A good statement/ press release begins like a short wire service news story: the inverted pyramid: main point first, then the background. The ending can be organizational puffery.
- Lazy or short-staffed papers or websites may print the release as-is.
A good press kit (printed or online)
- If printed, it’s not too slick. It’s easy to skim, has bullet points for particulars, and is readable: uses short paragraphs, boldface, bullets, subheads and white space between items (no seas of gray print).
- Explains in an Overview why all this information is necessary and whose perspective the kit represents. Each page has the name of the organization and contact info (use the footer).
- Divides the subject into chunks that each have one central point and might each be a story: fact sheets, profiles, success/tearjerker stories, links to studies/reports; maybe recent news articles you like.
- Documents all facts with sources less than five years old in modified footnote/endnote style. Be prepared to supply copies of the original sources upon request. Note date each website still existed.
- Offers story construction material: to use in the grain-of-salt paragraph; the so-what paragraph; the human example; the good quotes; the kicker. Photos, brochures, posters, video, audio sources.
A good op ed or letter to the editor
- Makes one sharp point.
- Addresses a timely and controversial subject from a unique perspective.
- Is short: about 750 words for an op ed, 150 max for a letter.

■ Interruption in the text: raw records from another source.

Be 2.025 6.1 -10.793
Be 6.102 -2.038 -10.662
N 4.492 -1.797 -10.716
N 1.777 -0.931 -10.706
Be 3.389 -0.688 -10.713
Be 2.029 0.677 -10.704
N 3.639 0.918 -10.709
N 0.925 1.786 -10.702
N 6.35 1.784 -10.682
Be -0.686 2.025 -10.696
Be 4.743 2.027 -10.708
Be 6.098 3.388 -10.711
N -0.937 3.632 -10.711
N 4.49 3.628 -10.735
Be -2.039 4.741 -10.714
N -1.79 6.347 -10.717
N 3.632 6.34 -10.726
N 0.921 7.213 -10.743
Be -0.686 7.455 -10.719
Be 7.454 0.671 -10.632
N 7.205 -0.931 -10.515
Ca 5.392 0.036 -9.059
Ca 5.393 5.36 -9.115
Ca 0.039 0.009 -9.028
Ca 2.707 2.733 -9.021
Ca -2.704 2.75 -9.029
Ca 0.014 5.426 -9.019
C 4.599 -3.526 -7.142
B 4.287 -2.077 -7.141
C 3.639 -0.829 -7.141
B 1.943 -0.719 -7.142
B 3.456 0.793 -7.141
C 1.867 0.867 -7.142
C -0.847 1.874 -7.14
C 4.565 1.878 -7.141
B 0.769 1.972 -7.142
B -0.741 3.484 -7.14
B 4.682 3.493 -7.141
C 0.861 3.584 -7.141
B -3.422 4.645 -7.141
C -1.856 4.582 -7.141
C 3.587 4.584 -7.141
B 1.971 4.678 -7.142
Ca 0.037 0.012 -5.255
Ca -2.703 2.749 -5.255
Ca 2.71 2.73 -5.262
N 1.777 -0.93 -3.578
Be 2.029 0.678 -3.579
N 0.924 1.786 -3.58
Be -0.687 2.025 -3.588

One C vacancy (B16Be16C15Ca16N16, charge +2), loosely relaxed in r2SCAN:
79
Lattice="5.4289 5.4289 -7.1424 5.4289 -5.4289 -7.1424 -5.4289 5.4289 -7.1424" pbc="T T T"
Ca 5.406 5.413 -19.549
Be 6.107 3.396 -17.852
N 3.638 6.345 -17.869
N 4.498 3.632 -17.829
Be 3.395 4.74 -17.815
Ca 2.71 2.711 -16.152
Ca 8.127 2.691 -16.158
B 8.81 0.667 -14.283
B 3.435 0.799 -14.283
C 7.235 0.82 -14.285
C 1.801 0.951 -14.284
B 0.585 1.934 -14.284
C 4.563 1.867 -14.283
B 6.176 1.938 -14.285
B 4.747 3.451 -14.283
C 6.335 3.556 -14.283

69
Lattice="7.3372 6.3542 0 -1.8343 9.5313 0 0 0 15.3171" pbc="T T T"
Y 1.724 9.506 0.049
Y 0.025 6.253 0.091
Y 3.72 6.423 0.062
Y 3.67 12.698 0.111
O 1.931 5.244 0.907
O 5.58 5.297 0.903
O -0.11 8.405 0.898
O 3.651 8.575 0.879
O 5.452 11.542 0.924
O 1.795 11.679 0.914
Au 1.867 5.309 2.924
Au 5.519 5.255 2.922
Au -0.051 8.455 2.924
Au 3.608 8.545 2.904
Au 1.868 11.619 2.923
Au 5.432 11.593 2.947
Au 1.088 2.674 3.24
O -0.027 2.126 4.889
O 1.807 5.321 4.93
O 5.466 5.271 4.924
O -0.025 8.483 4.931
O 3.633 8.49 4.907
O 1.836 11.606 4.932
O 5.481 11.633 4.95
Ca 5.487 7.414 5.509
Ca 3.64 4.221 5.606
Ca 1.814 7.433 5.614
Ca 5.478 13.76 5.593
Ca -0.029 4.244 5.672
Ca -0.028 10.568 5.688
Ca 3.665 10.576 5.662
Cl 3.654 6.368 7.646
Cl 3.649 12.708 7.638
Cl 1.812 3.183 7.676
Cl -0.01 6.362 7.67
Cl 7.313 6.362 7.657
Cl 1.809 9.519 7.682
Cl 5.498 9.495 7.664
Ca -0.018 2.115 9.745
Ca 1.804 5.303 9.748
Ca 5.491 5.303 9.672
Ca 3.66 8.444 9.748
Ca 5.498 11.633 9.68
Ca 1.81 11.652 9.696
Ca -0.008 8.486 9.76
O 3.658 4.241 10.33
O 3.656 10.585 10.314
O 5.481 13.757 10.323
O -0.023 4.226 10.449
O 1.817 7.413 10.421
O 5.501 7.395 10.447
O -0.014 10.608 10.447
Au 3.718 4.27 12.326
Au 3.586 10.625 12.308
Au 5.49 13.667 12.317
Au 1.815 7.402 12.432
Au -0.006 4.15 12.454
Au 5.561 7.436 12.45
Au -0.087 10.636 12.451
O 3.807 4.327 14.343
O 3.474 10.666 14.323
O 5.521 13.546 14.334
O 0.003 4.092 14.503
O 1.814 7.382 14.457
O 5.61 7.478 14.497
O -0.136 10.643 14.498
Y 2.035 3.283 15.045
Y 5.275 9.651 15.009
Y 5.493 15.617 15.015

One O vacancy (Au14Ca14Cl7O27Y7, charge +1, atomic moments summing to 0.6 μB), loosely relaxed in r2SCAN:
69
Lattice="7.3372 6.3542 0 -1.8343 9.5313 0 0 0 15.3171" pbc="T T T"
Y 0.059 6.318 0.025
Y 3.717 6.415 0.02
Y -1.804 9.397 0.017
Y 1.8 9.54 0.012
O 1.922 5.324 0.923
O 5.51 5.268 0.932
O 0.03 8.413 0.946
O 3.636 8.523 0.933
O 1.884 11.675 0.911
O 5.498 11.682 0.928
Au 0.261 2.1 2.51
Au 1.841 5.262 2.942
Au 5.49 11.648 2.949
Au 1.76 11.668 2.933
Au 5.508 5.262 2.95
Au -0.007 8.463 2.965
Au 3.637 8.504 2.952
O 0.013 2.112 4.672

- Is written in creative, forceful language. Use wit or sarcasm if appropriate.
A good summary or digest
- Puts the central conclusions, findings or point at the top. The fact that a meeting occurred or that a study exists is not the news: the findings, the decisions, the recommendations are the news.
- Uses bullets to list secondary points or supporting evidence.
- Indicates where in the main text (or at what website) to find the points and more data.
A good flack
- Calls, texts, emails or messages only with BRIEF word of genuine news: a lie is not forgivable.
- Is always cheerfully available and accessible whenever the reporter calls, but never complains when the reporter isn’t available. Joking, candid asides, offhand lunch/drink invitations are good.
- Sends regular papers, releases, bulletins, email, etc. but never whines when they aren’t used.
- Provides reliable and pointed facts, insider info and analysis, instantly and on deadline.
- Provides articulate people who give good short quotes, instantly and on deadline.
- Calls or writes politely to correct errors, offer new angles. MAINTAINS THE RELATIONSHIP.
- Provides useful background materials before, during and after they are story-relevant.